In The Ship Beneath the Ice, marine archaeologist Mensun Bound gives a blow-by-blow account of two dramatic expeditions to find the ship in what Shackleton called ‘the most hostile sea on Earth’. As with Shackleton, Bound too experienced failure and despair, and at times his own ship was on the cusp of being frozen in ice, much like the Endurance.

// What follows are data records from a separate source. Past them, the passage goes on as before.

First-principles data

| Compound | Symmetry | Case | Functional | Orientationally averaged κ_ph at T = 200 K from the BTE with MLIP force constants [W/(m K)] | Maximum directional lattice thermal conductivity κ_lat at T = 200 K (BTE with MLIP force constants) [W/(m K)] | κ_L along the lowest-κ direction at 200 K (MLIP, BTE) [W/(m K)] | Ratio of maximum to minimum directional lattice thermal conductivity at 200 K from the Boltzmann transport equation with a machine learning interatomic potential | Mean phonon thermal conductivity κ_ph at 200 K for isotopically pure material (Boltzmann transport, machine-learned force field) [W/(m K)] | Average fractional linewidth Γ/ω at T = 200 K from the phonon BTE with an ML potential [%] |
|---|---|---|---|---|---|---|---|---|---|
| ordered Rb₀.₅Na₀.₅I | R3̄m | temperature: 200 | Boltzmann equation in PET-MAD, on a structure that the potential relaxed and DFT didn't | 0.95 | 1.39 | 0.73 | 1.91 | 0.95 | 6.7 |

## θ-copper dialuminide, (112) facet
r²SCAN results
workfunction: 4.42 eV

## Ag3Te2 (P4/nmm), (103) surface
r²SCAN results
workfunction: 5.23 eV

## thorium monoselenide (Fm-3m), (100) facet
r2SCAN+rVV10 results
workfunction: 2.45 eV

## PdNiCa2 (Fm-3m), (110) facet
r2SCAN+rVV10 results
workfunction: 2.98 eV

## SnPtMgLi (F-43m), (110) facet
r²SCAN results
workfunction: 3.30 eV

## Ir2Be (I4/mmm), (001) surface
GGA-PBE results
workfunction: 4.72 eV

## CrB-type IrTh, (111) facet
GGA-PBE results
workfunction: 3.40 eV

## ZrNiH (Cmcm), (010) surface, no spin
r²SCAN results
workfunction: 3.63 eV

## CsYRu4As4 (P4/mmm), (001) surface
GGA-PBE results
workfunction: 1.11 eV

## Ru4LaCsGe4 (P4/mmm), (001) facet
GGA-PBE results
workfunction: 1.41 eV

## Ti2NiTe4 (C2/m), (001) facet
r2SCAN+rVV10 results
workfunction: 4.64 eV

## PtHg (P4/mmm), (100) surface
GGA-PBE results
workfunction: 4.45 eV

## OsRe (Pmma), (100) facet
r²SCAN results
workfunction: 4.99 eV

## Al2Au2V6C3 (P-3m1), (0001) facet
r²SCAN results
workfunction: 4.60 eV

## ThCr2Si2-type Ir2YSi2, (103) facet
r²SCAN results
workfunction: 4.32 eV

## CuCaAs (P-6m2), (0001) facet
r²SCAN results
workfunction: 1.61 eV

## NiDy2Si2 (Immm), (011) facet
r²SCAN results
workfunction: 3.01 eV

## Pb3Rh2 (P-3m1), (0001) facet
r2SCAN+rVV10 results
workfunction: 4.15 eV

## IrRa2 (Fm-3m), (331) facet
r2SCAN+rVV10 results
workfunction: 2.36 eV

## Ag2La (Imma), (011) facet
r2SCAN+rVV10 results
workfunction: 3.07 eV

## DyLaSi (Pnma), (210) facet
r²SCAN results
workfunction: 3.29 eV

## anyuiite (Pb2Au), (100) facet
GGA-PBE results
workfunction: 3.79 eV

## Au2IrY2 (I4/mmm), (110) facet
r2SCAN+rVV10 results
workfunction: 3.81 eV

## B19 AuTi, (001) facet
r2SCAN+rVV10 results
workfunction: 4.49 eV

crystal	case	functional	remark	C 1s core-level binding energy (CLBE, from the surface's pre-adsorption vacuum level, aligned to one measured peak) [eV]
amorphous SiO2 with 4.1 OH per nm²	C atom (in C12H33HfN4; bonded to 3 H and C; C-C 1.53 Å; one of 3 alike) of reacted Hf(NEtMe)4 (turned into C12H33HfN4 (with H from the slab, on O)), coverage 0.69 per nm²	HSE06 ΔSCF on r2SCAN+rVV10 geometries	its lab check passed, but had no case like this; one small patch, and a learned potential made the glass; the surface is metastable, as it has a lower form; other products may be lower	289.54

DFT results

compound	symmetry	theory	theoretical largest spacing between adjacent energy levels near the Fermi level [eV]	theoretical energy separation between the highest filled and lowest empty states [eV]	measured
Li3Sb	No. 194	MS2	0.653	0.653	band gap = 1.0 eV (hexagonal, n-type)
MgZnSSe	No. 156	HSEsol	2.770	2.770	-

Computed values

PET-OMAD-S (machine-learned potential) gives Au₄Ca₄AsP₃ [Fmm2] a volume of 20.9 Å³/atom.
PBEsol predicts that Pt₅Mg [Cmmm] has a formation energy of -0.39 eV/atom.
RS-DDH predicts that cristobalite-type boron arsenate (-1.2% biaxial strain in the (110) plane) has a theoretical smallest direct gap of 8.602 eV.
r2SCAN predicts that Rh₃ScB₂ [P6/mmm] (+1.5% shear strain between [0001] and [1-100]) has a mean distance to the nearest neighbour of 2.303 Å, a shortest distance from Rh to its first shell of neighbours of 2.151 Å and a longest distance from Rh to its first shell of neighbours of 2.184 Å.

cubic Zn₃N₂, Naᵢ center by DFT-r2SCAN => partial atomic volume of a single added Na atom 21.6 Å^3, ΔM_tot of the cell on adding one Na atom 0.00 Bohr magnetons
CaSiF₆ in #225, Naᵢ center by DFT-r2SCAN => partial atomic volume of a single added Na atom -31.6 Å^3, ΔM_tot of the cell on adding one Na atom 0.00 Bohr magnetons
keatite SiO₂, Naᵢ center by DFT-r2SCAN => partial atomic volume of a single added Na atom 38.3 Å^3, ΔM_tot of the cell on adding one Na atom 0.00 Bohr magnetons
Simulation summary

1. Pd2Au3In3 in Pbam, (201) surface: r2SCAN+rVV10 surface energy 1.06 J/m2
2. rhombohedral Er2Fe3Al in R-3m, (02-21) face: r²SCAN surface energy 1.63 J/m2
3. orthorhombic Sc2Zr2Co2In5 in Pbam, (100) face: r²SCAN surface energy 0.81 J/m2
4. WC-type MoP, (10-10) face: r²SCAN surface energy 2.29 J/m2
5. monoclinic La2Zr3Si4 in P21/c, (100) face: r²SCAN surface energy 1.16 J/m2
6. trigonal Li3LaAs2 in P-3m1, (01-12) face: r2SCAN+rVV10 surface energy 0.84 J/m2
7. orthorhombic Li2SiS3 in Cmc21, (010) face: r2SCAN+rVV10 surface energy 0.49 J/m2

As one of the world’s foremost experts on the Endurance, Bound includes previously untold stories of Shackleton’s epic survival and fascinating details about his iconic ship. Complete with numerous photos from the original expedition in 1914–17, as well as from the wreck on the seafloor, this book is the perfect gift for armchair explorers everywhere.
PUBLISHERS WEEKLY
The final chapter of one of the age of Antarctic exploration's most famous sagas is told in marine archaeologist Bound's page-turning debut. Drawing on diary entries from Ernest Shackleton's ill-fated 1914 expedition to the South Pole aboard the Endurance, Bound explains how the ship became trapped in sea ice, splintered, mand sank. Though the entire crew survived—thanks to Shackleton's famous 800-mile lifeboat journey to South Georgia Island to seek help—the Endurance was never recovered. In 2019, Bound and his own crew traveled to Antarctica in an attempt to locate the wreckage, using coordinates pieced together from small bits of information in the journals of Shackleton and his men. After ramming through miles of ice pack as thick as six meters in some places, the expedition launched a remote submersible, only to have it go "rogue" (it has yet to be found). Three years later, Bound returned to the site with many of the same crew members; on Mar. 5, 2022, their deep-diving sonar submersible spotted the remarkably well-preserved Endurance on the floor of the Weddell Sea ("A moment of absolute perfection," Bound writes). The shifts between past and present are skillfully handled, and Bound vividly conveys the anxiety and anticipation of archaeological expeditions. Armchair adventurers will be swept up in the thrill of discovery.